In that same year, the combined forces of the allied powers reached Beijing and
destroyed the complex of summer palaces outside the city, reducing the already long
neglected sino-European buildings in the Yuanming yuan to ruins. A year later, imperial
power came into the the hands of the Empress Dowager Cixi, mother of the child emperor
Tongzhi, who managed to retain that power (with only a brief interruption in 1898) until
1908 (566). Her astonishing response to the destruction of the summer palaces came
somewhat later, in 1887, when she proposed refurbishing Clear Ripple Garden, the most
outlying site in Qianlong's complex of summer palaces, as the training ground for a new
naval fleet. Having acquired the funds, however, she used them to restore and transform the
garden over a period of eight years into a final enormous summer palace (568). Given the
name of the Garden of Harmonious Unity, it became her home and an important seat of
government. It was there that she studied painting with the Yunnanese woman artist, Miao
Jiahui (active late 19th-early 20th century), who was no doubt responsible for a series of
superb formal paintings signed by Cixi, of branches emerging from clouds in a gesture of
imperial largesse.
In contrast to such extreme conservative responses, much of nineteenth century
culture involved a painful process of adapting traditional ideas to new ones, and vice versa. It
was in this way that an entirely new type of scholar-artist appeared in the second half of the
century, equally adept at seal-carving, calligraphy and painting.

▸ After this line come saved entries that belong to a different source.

Calculated properties

* amorphous InGaZnO4 quenched at 3 K/ps, In atom (bonded to 5 O; 3.78 Å from the defect) at an O vacancy (charge 0; the missing O was bonded to 2 Ga and 1 Zn; nearest metals Ga at 1.4 Å, Zn at 1.4 Å, Ga at 2.1 Å, Zn at 3.5 Å and Zn at 3.6 Å): r2SCAN (remark: such values missed their lab check, which had only other elements; a learned potential made the glass; the sign means little, as η is near 1) nuclear quadrupole interaction constant C_Q(¹¹⁵In) -142 MHz, quadrupolar asymmetry parameter η_Q 0.98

DFT results

Ca3Al3N5 in P-1; DFT (r2SCAN); static permittivity 16.2
NdCoGe in P4/nmm, tetragonal; DFT (r2SCAN) (remark: 4f moments left out); net moment 0.00 μB/atom
orthorhombic perovskite CaCrO₃; DFT (r2SCAN); density 4.45 g/cm³; energy above competing phases 33 meV/atom; cohesive energy 5.50 eV/atom
Rb₂TiTeS₂ (110) surface in Cmcm, orthorhombic; r2SCAN+rVV10; surface energy 0.33 J/m2
NaAlP₂S₆ (101) surface in Fdd2, orthorhombic; DFT (r2SCAN) (remark: perhaps lowered by a distortion); surface energy 0.33 J/m2
TaAl₅ in P4/nmm, tetragonal; vdW-DF-cx; volume 16.0 Å³/atom
ScHf₅Si₄ in Amm2, orthorhombic; DFT (r2SCAN); density 9.61 g/cm³; energy above competing phases 29 meV/atom; cohesive energy 6.26 eV/atom; states at Fermi level 0.75 per eV per atom
LiLa₂Sn₆ in Cmm2, orthorhombic, spin-paired calculation; DFT (r2SCAN); volume 27.5 Å³/atom
SrSCl in C2/m, monoclinic; r2SCAN+U; energy of formation -2.14 eV/atom
Hg8In in C2/m; DFT (r2SCAN); width of the hyperbolic range of photon energy 0.00 eV; chroma C* 5; lightness L* 86; redness a* -1; yellowness b* -5; least plasma energy over polarisations 6.28 eV
Ac₅GeTe₄ in I4/m, tetragonal; DFT-PBEsol; density 8.00 g/cm³; energy above competing phases 6 meV/atom; states at Fermi level 0.49 per eV per atom
NdZnGa3 in I4mm, (100) surface; DFT (r2SCAN); surface energy 0.88 J/m2
La₂FeGaO₆ in P2₁/c, monoclinic; PBEsol+DMFT at 600 K with no U on the anions, paramagnetic, at long wavelengths; long-wave refractive index by DMFT 2.22
Nb₃Ga₂ in P4/mbm, tetragonal; DFT (r2SCAN); phonon-limited resistivity at 300 K along the best direction in r2SCAN 12.10 μΩ cm; ratio of the highest to the lowest resistivity by direction in r2SCAN 2.15; phonon-limited resistivity at 77 K by Ziman's formula in r2SCAN 2.55 μΩ cm; rise of the phonon-limited resistivity with temperature at 300 K in r2SCAN 0.371 % per K; Drude lifetime of the electrons at 300 K 18.8 fs; plasma energy in r2SCAN 3.72 eV
B20 RuGe (100) surface; DFT (r2SCAN); work function 4.60 eV
La₂Al₂Ge₃ in R3̄m, rhombohedral; DFT (r2SCAN); volume 24.8 Å³/atom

First-principles data

Q: What does LDA give for NbPtCuNi3 in R3m (remark: doubtful: it includes the strain energy of another functional's geometry)?
A: The energy relative to the composition-weighted average of NbPtCu4 and NbPtNi4 in their F-43m forms is 1.108 meV/atom.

Calculated properties

Nb8Fe2PdSb4 (C2) by rev-vdW-DF2 → N(E) within ~0.4 eV of E_F 0.801 states/eV per atom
DFT-PBEsol run on Ti2Ge (Fmmm) finished: density = 5.929 g cm⁻³, nearest-neighbor distance averaged over all atoms = 2.595 Å, average distance from Ti to its 9 nearest neighbors = 2.770 Å
PET-MAD-S 1.6 (machine-learned potential) run on MgLaNS (R3m) finished: frequency of the lowest Γ-point optical mode (negative values denote imaginary frequencies) = 118.5 cm-1
DFT-HSE06 run on Ga3AlNP3 (Pmm2) finished: calculated lowest direct bandgap = 1.504 eV, harmonic mean of the directional hole effective masses = 0.300 m_e, Hill shear modulus = 60.91 GPa, aggregate Young's modulus Y (VRH) = 152.9 GPa, ν (Hill average) = 0.255, empirically predicted hardness H_V = 9.198 GPa
DFT-PBEsol run on Ca4AlAs (P4/mmm) finished: average volume per atom = 31 Å³/atom
PET-MAD-S 1.6 (machine-learned potential) run on TiCuGe (P-62m) finished: Hill shear modulus = 52.44 GPa, aggregate Young's modulus Y (VRH) = 139.0 GPa, elastic tensor component C11 = 188.8 GPa, elastic tensor component C12 = 85.63 GPa, elastic tensor component C13 = 120.6 GPa, elastic tensor component C33 = 161.1 GPa
r2SCAN+rVV10 run on Nb2ZnC (P63/mmc), -1% biaxial strain in the (10-10) plane finished: calculated VBM–CBM gap = 0.0 eV
DFT-HSE06 run on RuPt4 (I4/m) finished: elastic tensor component C33 = 414.3 GPa, elastic tensor component C44 = 132.2 GPa, ν (Hill average) = 0.331, speed of sound (longitudinal, polycrystalline) = 4.726 km s⁻¹, transverse elastic wave velocity in the polycrystal = 2.376 km s⁻¹, Θ_D (elastic) = 323.7 K
DFT-r2SCAN run on In2Al3N5 (I-4m2) finished: frequency of the lowest Γ-point optical mode (negative values denote imaginary frequencies) = 89.56 cm-1
optB86b-vdW run on MoPt3 (I4/mmm) finished: calculated VBM–CBM gap = 0.0 eV
DFT-HSE06 run on B2PAs (Pmc21) finished: cell parameter a = 3.268 Å, b = 5.664 Å, c-axis lattice parameter = 5.416 Å, density = 4.225 g cm⁻³, nearest-neighbor distance averaged over all atoms = 1.980 Å, shortest As–X distance (X in the first shell) = 2.042 Å
CHGNet 0.3.0 (machine-learned potential) run on Pd8TeS (P-4), -0.8% biaxial strain in the (001) plane finished: frequency of the lowest Γ-point optical mode (negative values denote imaginary frequencies) = 40.80 cm-1
optB88-vdW run on Sr4SeSBr4 (C2/m) finished: average volume per atom = 33 Å³/atom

These artists, of whom Zhao
Zhiqian (1829-84) was the pioneer, created an aesthetic based on the fusion of different
principles from the three arts. In his case, a supple architectonics came from Northern Wei-
inspired calligraphy, immediate visual impact from the blunt images of seal-carving in Qin-
Han style, and lushness from ink-wash flower painting (570-71). It is this fusion which
differentiates Zhao from his predecessors, and defines his relative modernity. By daring to
summarize the literati aesthetic in a single, essential visual form, he revealed his
disengagement from the tradition and ability to conceive it, so to speak, from the outside. He
also made it viable in a now thoroughly commercialized world, since he turned to bright, flat
colors that were not only powerfully expressive but also highly decorative.